On Fri, 05 Sep 2003, Toad wrote:

> Except for the fact that freenet needs two way connectivity on
> connections.

Only inside the lan and to the border node, NOT to the outside world.

Again, we're talking about using gateways here.

> > > But will it really break things that badly? Surely, the nodes will quickly 
> > > learn to route to the border node(s) instead of trying to route further in. 
> > > In fact, they won't even bother routing further in because the references 
> > > will have private IP addresses on them which will get dropped before making 
> > > it into the routing table in the first place.

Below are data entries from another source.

## Y2ReFe3 in P63/mmc
r2SCAN results
maximum local moment m_max: 2.74 μB
J_s: 0.00 T
abs((N_↑ − N_↓)/(N_↑ + N_↓)) at E_F: 0.00 %
E(lowest non-FM order) − E(FM): -61 meV per magnetic atom

## Sc3Rh4TiTe4 in P-43m
r2SCAN results
maximum local moment m_max: 0.90 μB
J_s: 0.05 T
abs((N_↑ − N_↓)/(N_↑ + N_↓)) at E_F: 97 %
E(lowest non-FM order) − E(FM): 22 meV per magnetic atom

## La3Th4Ga3 in Im-3m
r2SCAN results
remark: the magnetic order is undecided
maximum local moment m_max: 0.12 μB
J_s: 0.06 T
abs((N_↑ − N_↓)/(N_↑ + N_↓)) at E_F: 8 %
E(lowest non-FM order) − E(FM): 2 meV per magnetic atom

## CrZn3P4 in Pca21
r2SCAN+rVV10 results
maximum local moment m_max: 2.76 μB
J_s: 0.00 T
abs((N_↑ − N_↓)/(N_↑ + N_↓)) at E_F: 0.00 %
E(lowest non-FM order) − E(FM): -122 meV per magnetic atom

Or am I wrong here?
> > 
> > Exactly.  But the problem that I'm trying to explain is this:
> > 
> > Outside node 1 searches for key "KA".  Routes it to your gateway,
> > gateway routes it to internal node 2.  Node 2 responds with a 10.x
> > address, gets passed through the gateway to 1.  Now 1 has a 10.x noderef
> > for that keyspace and it gets ignored.  Thus, a successful transfer did
> > NOT improve routing at all.
> 
> No, it doesn't get ignored. The noderef is reset to the gateway node's
> reference. In any case, references are no longer such a big issue in
> NGRouting - the border node doesn't give the requester a new node, but
> it does improve the requester's respect for the border node.

Yes, NGR makes a huge difference in that regard.  Original routing code
would lose the 10.x references if the gateway didn't reset the DS.